Beating Ohio's Heroin Epidemic Begins In Kindergarten

Danica Juillerat says she's shocked by the impact of drugs on the brain. [photo: Kevin Niedermier/ wksu]

by Kevin Niedermier

The latest Ohio Department of Health figures show more than 2,500 Ohioans died of heroin or fentanyl overdoses in 2014. And those number are rising. Exasperated health and law enforcement officials say they cannot arrest or treat Ohio out of this growing crisis. Many believe one of the most viable ways to stem the epidemic is with comprehensive, consistent education in kindergarten through 12th grade.

Nancy Pommerening spent 32 years at what she calls her first career as an elementary school teacher in the Lakewood district. Since retiring, she's spent the last seven years promoting a drug- education program for Northeast Ohio schools. It’s now in more than 15 Northeast Ohio districts and is being considered by others.

Unlike many programs, Pommerening says this one focuses on what drugs do to a person’s body.                                                                                                 

Stressing Science in Drug Education

“We don’t want to scare kids because we don’t believe that works anymore. We also don’t want to tell kids ‘Don’t take drugs’ because they don’t listen anyway. This allows kids to learn information about how drugs affect the brain. We follow what’s a very popular public-health model, which is called the theory of reasoned action. If we know something’s bad for us, eventually it’s going to change our attitude about that thing, and eventually change behavior.”

The program was designed by the National Institute on Drug Abuse, or NIDA, and is taught in science classes. One of the school districts using the program is Austintown in Mahoning County.

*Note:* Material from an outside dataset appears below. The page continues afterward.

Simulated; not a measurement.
{"formula": "Ba6Ca2Ru3TaO18", "space_group": "Cm", "property": "magnetic ground state among collinear orders", "method": {"name": "r²SCAN", "program": "dft", "known_error": "On insulators without a U in our tests, it told rightly whether a magnet has a net moment or is an antiferromagnet in 124 of 135, missed measured ordered moments by 0.4 μB on average, and gave an order to 9 of 22 that really have none."}, "notes": ["The moments are spins alone, and a site's is that within a sphere whose radius is about 0.4 of its atom's shortest bond. That holds only a third to three quarters of a 4d or 5d ion's spin.", "A label such as Ru2 counts that element's sites, in the structure's order.", "The values with spin–orbit coupling rest on a further run, with no atom moved and the spins started along c. All the others leave it out.", "The magnetic orders were compared without spin–orbit coupling, which is strong on Ru, and can change which is lowest."], "caution": "Some of these results are doubtful; see the notes after them.", "structure": {"cell": {"a": 10.288, "b": 5.931, "c": 14.692, "beta": 91.18}, "sites": [["Ba", "2a", 0, 0, 0], ["Ba", "2a", 0.0059, 0, 0.6961], ["Ba", "2a", 0.3299, 0, 0.5013], ["Ba", "2a", 0.3372, 0, 0.1903], ["Ba", "2a", 0.6626, 0, 0.3378], ["Ba", "2a", 0.6723, 0, 0.8434], ["Ca", "2a", 0.6689, 0, 0.0904], ["Ca", "2a", 0.6687, 0, 0.5929], ["Ru", "2a", 0.0071, 0, 0.2463], ["Ru", "2a", 0.3301, 0, 0.9331], ["Ru", "2a", 0.3441, 0, 0.7501], ["Ta", "2a", 0.9926, 0, 0.4369], ["O", "2a", 0.1484, 0, 0.3483], ["O", "2a", 0.1878, 0, 0.8324], ["O", "2a", 0.4775, 0, 0.0105], ["O", "2a", 0.5065, 0, 0.6928], ["O", "2a", 0.8231, 0, 0.486], ["O", "2a", 0.861, 0, 0.1671], ["O", "4b", 0.0615, 0.2399, 0.5073], ["O", "4b", 0.0932, 0.2325, 0.1833], ["O", "4b", 0.2448, 0.2333, 0.9951], ["O", "4b", 0.2745, 0.2317, 0.6755], ["O", "4b", 0.4115, 0.2257, 0.8453], ["O", "4b", 0.4261, 0.2756, 0.3328]], "relaxed_in": "r²SCAN", "starting_structure": "a calculated one from the Materials Project"}, "values": {"magnetic_order": "antiferromagnetic", "kind_of_order_is_decided_in_this_method": true, "net_moment_μB_per_formula_unit": 0.0, "site_moments_μB": {"Ru2": [1.41, -1.41], "Ru3": [1.44, -1.44], "Ru1": [1.45, -1.45], "O9": [0.19, -0.19], "O3": [0.19, -0.19], "O10": [0.18, -0.18], "O4": [0.18, -0.18], "O12": [0.07, -0.07], "O1": [0.04, -0.04], "O8": [0.18, -0.18], "O6": [0.18, -0.18]}, "with_spin_orbit": {"sizes_of_spin_moments_μB": {"Ru": 1.43, "O": {"from": 0.0, "to": 0.19}}}, "without_it_on_the_same_k_points": {"sizes_of_spin_moments_μB": {"Ru": 1.43, "O": {"from": 0.0, "to": 0.19}}}, "list_of_orders": [{"order": "the ground state's order (spins opposed in all of the Ru–Ru pairs at 2.73 Å, 2/3 at 5.74 Å and 2/3 at 8.17 Å)", "energy_meV_per_magnetic_atom": -48}, {"order": "spins opposed in all of the Ru–Ru pairs at 2.73 Å, 2/3 at 5.74 Å and 1/3 at 8.17 Å", "energy_meV_per_magnetic_atom": -48}, {"order": "spins opposed in all of the Ru–Ru pairs at 2.73 Å, all at 5.74 Å and all at 8.17 Å", "energy_meV_per_magnetic_atom": -46}, {"order": "spins opposed in all of the Ru–Ru pairs at 2.73 Å, all at 5.74 Å and none at 8.17 Å", "energy_meV_per_magnetic_atom": -46}, {"order": "parallel spins", "energy_meV_per_magnetic_atom": 0}]}, "ground_state": {"method": "r²SCAN", "program": "dft", "energy_above_hull_meV_per_atom": 10}, "notes_on_the_results": {"notes": ["By their coarse meshes of k-points, the list's energies can be several meV off.", "The crystal's relaxation began in space group P3m1 with 30 atoms in the primitive cell, and didn't keep that symmetry.", "Spins are opposed in all of the Ru2–Ru3 pairs at 2.69 Å.", "This is the lowest state found from 17 collinear starts. The list's distances and energies, per Ru, are from rougher runs with fewer k-points, on the structure to which parallel spins first relaxed. With the two compared states relaxed and with the full k-points, this state lies 49 meV per Ru below parallel spins. The list leaves out further states, from −41 up.", "Parallel spins gain 11.6 meV per Ru by a distortion that changes the crystal's symmetry, to which an opposed order led, and the comparison allows for that.", "Without a U, the gap in r²SCAN of a compound with moments on an open d shell can be several times too narrow."]}}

Austintown is an early adapter

“Some important things I’ve learned from my NIDA lessons are that movies, ads and magazines make drugs and alcohol seem cool and inviting. But it shocks you to learn what these things actually do to your brain.”

We don't want to scare kids because we don't believe that works anymore.

A few days before summer break, Austintown fourth- grader Danica Juillerat is reading some of her essay about what the class taught her. A counselor at the intermediate school, Jeanne Senchak, says they started implementing the program three years ago.

Austintown wants to expand the program

“It’s funded through a Mahoning Valley foundation, and we’re trying to educate children on the risks, the scientific risks of using drugs and alcohol, particularly down the road, heroin."

"It is a K-12 program. We’ve implemented it in our K-2 building, and right now we have it in our intermediate building and to some degree in our middle school and high school. And we’re hoping to make it grow and elaborate on the program a little bit.”

As fourth-grader Danica Juillerat’s essay shows, she now knows drugs can be bad for you, and they’re everywhere.

“Some drugs are legal for adults but illegal for individuals under 21. Your occipital lobe controls your vision. And nicotine is actually a legal drug for 21 and over; I didn’t know that.

As for what she's witnessed firsthand, "there’s only a few people that drink alcohol and smoke. My dad, he’s a smoker and so is my aunt Christy. We’re all trying to get them both to stop smoking, well because my dad, he’s in assisted living, he has a stroke a few years ago, we feel like that’s what caused it, smoking.”

Taking lessons to heart

The NIDA program is based on the same method credited with greatly reducing smoking over the past 50 years. Teacher Tammy Chmelik, who taught it to Juillerat and her classmates, is hopeful they retain the lessons as the years go by.

“I think that’s the key; we’re laying the foundation so that when they do leave our doors and as they get older they’ll remember this, the brain lessons, and they’ll keep that in the back of their minds when they’re making choices."

The program could spread

Ohio Attorney General Mike DeWine believes drug education is currently too spotty, yet he believes making it mandatory isn’t feasible because of local-control issues. Columbus-area State Rep. Andrew Brenner chairs the House Education Committee. He agrees with DeWine.

“Having it available on the state Board of Education’s website or the Department of Education’s website and then having local schools being able to pull those resources in, I think that’s appropriate.

"And I think that means you might have wide-scale adoption of it without not necessarily mandating that they have to use it.”

More Parents Becoming Addicted

In Austintown, school counselor Jeanne Senchak says more and more students she has contact with are facing drug abuse issues with parents and adult relatives. She hopes the classes these students take will help prevent them from following suit.